_TASK BRIEF_
Using the text on the National Young Writers' Festival, please answer these questions, numbering your answers the same way.
1. Which festival evolved from the National Young Writers' Festival?
2. What was the modest funding meant to set up?
3. On which two areas did the federal agenda want to focus?

Motivated by this realisation, I embarked on creating a youth-branded event. The key principle was that it should celebrate and validate the culture that young people occupied, not what was considered good for them or a waiting-room to welcome young people into the main game. The divergence of this from the status quo meant I was creating an event that would be perceived as having little legitimacy. Wrapping it in a paternalistic "doing it for the kids" approach seemed like the best cloak.

Hence the blandly named, bureaucratically friendly National Young Writers' Festival, a festival that celebrated poets, novelists, zine-makers, filmmakers, comic artists, bloggers, self-publishers, squatters, media activists, pirate radio enthusiasts and scores of others who were occupying spaces relevant to the debates of our twenty-something lives. It was the first Australian event to treat electronic publishing seriously, and to put self-published comic artists on panels with award-winning novelists. Over eight years, it has played a small but significant role in fostering the careers of people across the media from TV hosts and Palm D'Or winners to outspoken bloggers. It was a timely event that grew spectacularly on word of mouth. The 'This is Not Art' festival evolved from it, and now brings over one and a half million dollars' worth of benefit to the Newcastle economy each year.

While it was still the National Young Writers' Festival, the people who funded it at the Australia Council saw it as an "online forum" and a series of skill-building workshops. Young people aren't generally encouraged to start writers' festivals. The country already had all the writers' festivals it needed, I was told at the time. The modest funding was to set up an online network; buried in the small print was a reference to an event where writers would meet.

While the established writers' festivals were a closed shop, we found a federal agenda that wanted to focus on youth and the regions, and anxious about culture needing to engage with technology. Youth? Check.Regional? Check. Innovative technology? Check. Disadvantaged area? Check. Cheap? Check. The debate whipped up by Ganglands didn't hurt. The upside of the need to tick the boxes gave immense latitude to determine the way the goals would be reached – once the money was in the bank.

_SUPPLIED MATERIAL_

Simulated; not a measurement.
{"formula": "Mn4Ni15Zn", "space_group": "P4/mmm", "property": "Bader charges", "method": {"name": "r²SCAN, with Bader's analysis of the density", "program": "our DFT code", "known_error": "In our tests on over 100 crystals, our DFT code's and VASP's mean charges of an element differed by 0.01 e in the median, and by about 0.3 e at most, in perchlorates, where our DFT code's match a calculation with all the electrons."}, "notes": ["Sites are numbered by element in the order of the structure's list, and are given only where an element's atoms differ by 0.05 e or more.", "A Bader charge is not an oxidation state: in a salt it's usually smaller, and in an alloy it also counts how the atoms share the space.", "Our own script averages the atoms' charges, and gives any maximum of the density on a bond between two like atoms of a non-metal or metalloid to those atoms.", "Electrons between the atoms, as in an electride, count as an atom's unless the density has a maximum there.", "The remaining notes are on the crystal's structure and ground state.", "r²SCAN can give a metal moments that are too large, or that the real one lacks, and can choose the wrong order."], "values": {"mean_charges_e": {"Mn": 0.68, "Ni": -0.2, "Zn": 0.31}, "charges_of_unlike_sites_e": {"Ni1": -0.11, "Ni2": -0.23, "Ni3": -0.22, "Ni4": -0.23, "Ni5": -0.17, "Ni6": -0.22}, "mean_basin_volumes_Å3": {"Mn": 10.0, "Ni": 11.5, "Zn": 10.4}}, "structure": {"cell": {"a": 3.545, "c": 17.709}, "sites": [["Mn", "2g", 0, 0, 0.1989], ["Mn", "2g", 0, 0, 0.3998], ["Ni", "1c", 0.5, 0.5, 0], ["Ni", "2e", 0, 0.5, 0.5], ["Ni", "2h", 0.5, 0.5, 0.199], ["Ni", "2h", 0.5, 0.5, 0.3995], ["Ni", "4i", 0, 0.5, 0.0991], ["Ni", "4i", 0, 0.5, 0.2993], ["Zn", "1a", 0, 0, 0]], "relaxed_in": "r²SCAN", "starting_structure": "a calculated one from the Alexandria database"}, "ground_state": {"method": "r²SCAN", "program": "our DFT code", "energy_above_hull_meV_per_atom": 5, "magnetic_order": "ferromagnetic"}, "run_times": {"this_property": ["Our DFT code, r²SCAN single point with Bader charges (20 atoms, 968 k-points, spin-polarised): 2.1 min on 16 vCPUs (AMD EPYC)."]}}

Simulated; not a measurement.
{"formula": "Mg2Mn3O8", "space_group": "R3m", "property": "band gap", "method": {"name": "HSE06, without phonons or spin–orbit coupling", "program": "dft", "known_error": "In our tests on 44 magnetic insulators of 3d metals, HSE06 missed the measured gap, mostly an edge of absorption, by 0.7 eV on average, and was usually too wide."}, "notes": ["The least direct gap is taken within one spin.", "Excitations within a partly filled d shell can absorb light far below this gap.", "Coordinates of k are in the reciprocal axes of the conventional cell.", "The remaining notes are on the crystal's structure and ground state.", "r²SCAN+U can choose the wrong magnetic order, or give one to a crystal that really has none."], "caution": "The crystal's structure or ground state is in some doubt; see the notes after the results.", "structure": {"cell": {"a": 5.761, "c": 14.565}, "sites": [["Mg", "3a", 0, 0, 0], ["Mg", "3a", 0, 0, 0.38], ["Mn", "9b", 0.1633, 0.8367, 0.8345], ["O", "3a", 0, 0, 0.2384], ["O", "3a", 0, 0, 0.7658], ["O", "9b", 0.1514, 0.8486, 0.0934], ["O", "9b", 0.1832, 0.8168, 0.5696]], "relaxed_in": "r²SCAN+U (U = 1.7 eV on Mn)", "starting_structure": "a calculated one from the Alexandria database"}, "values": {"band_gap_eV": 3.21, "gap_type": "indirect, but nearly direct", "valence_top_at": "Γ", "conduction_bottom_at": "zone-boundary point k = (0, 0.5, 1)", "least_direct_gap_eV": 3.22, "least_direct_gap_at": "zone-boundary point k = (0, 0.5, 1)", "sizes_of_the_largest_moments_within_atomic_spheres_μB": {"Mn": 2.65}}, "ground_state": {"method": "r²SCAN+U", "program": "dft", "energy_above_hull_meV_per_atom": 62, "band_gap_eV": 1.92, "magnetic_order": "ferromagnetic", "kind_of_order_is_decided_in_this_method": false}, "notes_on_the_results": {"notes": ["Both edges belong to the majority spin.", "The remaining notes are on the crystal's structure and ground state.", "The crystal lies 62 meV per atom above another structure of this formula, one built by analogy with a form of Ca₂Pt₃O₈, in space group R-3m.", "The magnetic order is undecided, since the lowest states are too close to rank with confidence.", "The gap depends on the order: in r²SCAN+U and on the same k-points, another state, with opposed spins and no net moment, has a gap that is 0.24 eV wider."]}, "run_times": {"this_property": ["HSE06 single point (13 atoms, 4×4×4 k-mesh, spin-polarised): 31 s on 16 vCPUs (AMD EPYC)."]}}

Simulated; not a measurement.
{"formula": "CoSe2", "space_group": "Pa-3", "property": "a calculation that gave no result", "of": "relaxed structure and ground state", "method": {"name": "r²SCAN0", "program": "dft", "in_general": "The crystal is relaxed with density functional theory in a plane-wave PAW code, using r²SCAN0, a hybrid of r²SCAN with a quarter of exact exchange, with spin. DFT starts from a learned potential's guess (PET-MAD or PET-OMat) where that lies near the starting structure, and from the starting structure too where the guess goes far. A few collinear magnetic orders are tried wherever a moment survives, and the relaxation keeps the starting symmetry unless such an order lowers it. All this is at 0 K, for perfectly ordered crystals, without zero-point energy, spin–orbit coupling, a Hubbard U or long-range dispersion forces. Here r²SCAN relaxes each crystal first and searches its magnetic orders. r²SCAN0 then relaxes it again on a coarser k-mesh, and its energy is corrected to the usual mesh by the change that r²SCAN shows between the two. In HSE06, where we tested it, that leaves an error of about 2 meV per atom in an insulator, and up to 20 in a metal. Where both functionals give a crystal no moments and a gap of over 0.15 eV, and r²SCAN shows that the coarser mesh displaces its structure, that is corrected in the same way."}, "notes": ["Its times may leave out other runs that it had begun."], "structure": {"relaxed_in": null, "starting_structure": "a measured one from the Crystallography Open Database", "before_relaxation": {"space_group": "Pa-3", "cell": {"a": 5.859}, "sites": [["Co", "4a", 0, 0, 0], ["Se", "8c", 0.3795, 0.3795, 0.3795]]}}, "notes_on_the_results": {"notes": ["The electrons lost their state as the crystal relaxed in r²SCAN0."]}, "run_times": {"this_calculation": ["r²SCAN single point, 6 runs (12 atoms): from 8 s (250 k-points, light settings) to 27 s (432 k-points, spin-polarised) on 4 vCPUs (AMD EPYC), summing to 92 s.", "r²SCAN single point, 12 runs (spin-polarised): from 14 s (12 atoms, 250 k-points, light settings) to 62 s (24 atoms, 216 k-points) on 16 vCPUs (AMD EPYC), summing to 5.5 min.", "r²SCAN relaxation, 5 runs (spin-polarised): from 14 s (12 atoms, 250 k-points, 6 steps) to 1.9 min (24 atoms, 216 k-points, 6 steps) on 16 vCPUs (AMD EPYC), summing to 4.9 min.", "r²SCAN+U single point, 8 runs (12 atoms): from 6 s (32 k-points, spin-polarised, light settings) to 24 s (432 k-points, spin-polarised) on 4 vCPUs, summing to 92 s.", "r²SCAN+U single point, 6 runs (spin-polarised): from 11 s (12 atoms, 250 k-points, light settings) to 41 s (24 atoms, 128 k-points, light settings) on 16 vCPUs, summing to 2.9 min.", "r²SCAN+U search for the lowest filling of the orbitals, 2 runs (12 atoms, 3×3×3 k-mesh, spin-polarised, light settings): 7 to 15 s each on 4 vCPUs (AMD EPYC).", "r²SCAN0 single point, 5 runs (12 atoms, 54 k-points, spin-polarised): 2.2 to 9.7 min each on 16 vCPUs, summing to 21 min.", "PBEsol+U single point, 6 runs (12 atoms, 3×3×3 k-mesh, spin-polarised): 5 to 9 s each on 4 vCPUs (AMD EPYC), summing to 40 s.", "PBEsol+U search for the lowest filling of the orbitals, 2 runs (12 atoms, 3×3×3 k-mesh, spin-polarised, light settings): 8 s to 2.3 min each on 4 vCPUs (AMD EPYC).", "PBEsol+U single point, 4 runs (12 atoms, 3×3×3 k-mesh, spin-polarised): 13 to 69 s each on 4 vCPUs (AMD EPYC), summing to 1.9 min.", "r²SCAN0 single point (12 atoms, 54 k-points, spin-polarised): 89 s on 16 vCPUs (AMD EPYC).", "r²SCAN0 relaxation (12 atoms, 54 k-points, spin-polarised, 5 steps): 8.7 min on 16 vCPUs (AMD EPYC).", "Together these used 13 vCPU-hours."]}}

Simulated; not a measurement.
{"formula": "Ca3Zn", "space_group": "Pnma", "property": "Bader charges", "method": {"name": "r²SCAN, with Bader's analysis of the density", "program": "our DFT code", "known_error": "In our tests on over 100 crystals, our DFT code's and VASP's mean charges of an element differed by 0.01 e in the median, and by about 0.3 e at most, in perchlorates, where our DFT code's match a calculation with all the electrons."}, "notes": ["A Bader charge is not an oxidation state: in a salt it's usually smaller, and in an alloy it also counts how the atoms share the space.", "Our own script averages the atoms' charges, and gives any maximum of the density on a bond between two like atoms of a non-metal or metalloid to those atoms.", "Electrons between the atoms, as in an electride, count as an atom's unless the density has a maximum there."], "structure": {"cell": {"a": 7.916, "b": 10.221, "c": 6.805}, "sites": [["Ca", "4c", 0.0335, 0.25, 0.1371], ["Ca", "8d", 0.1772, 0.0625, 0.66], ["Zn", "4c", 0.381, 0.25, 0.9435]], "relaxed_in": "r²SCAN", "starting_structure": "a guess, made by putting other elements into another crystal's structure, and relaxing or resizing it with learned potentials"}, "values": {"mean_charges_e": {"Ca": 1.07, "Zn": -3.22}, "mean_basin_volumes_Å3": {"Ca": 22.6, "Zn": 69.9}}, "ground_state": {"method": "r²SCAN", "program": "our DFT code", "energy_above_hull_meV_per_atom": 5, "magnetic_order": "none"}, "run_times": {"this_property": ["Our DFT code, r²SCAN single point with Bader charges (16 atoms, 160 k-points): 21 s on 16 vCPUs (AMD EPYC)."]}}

_EXERCISE SOLUTION_
1. The 'This is Not Art' festival.
2. An online network.
3. Youth and the regions.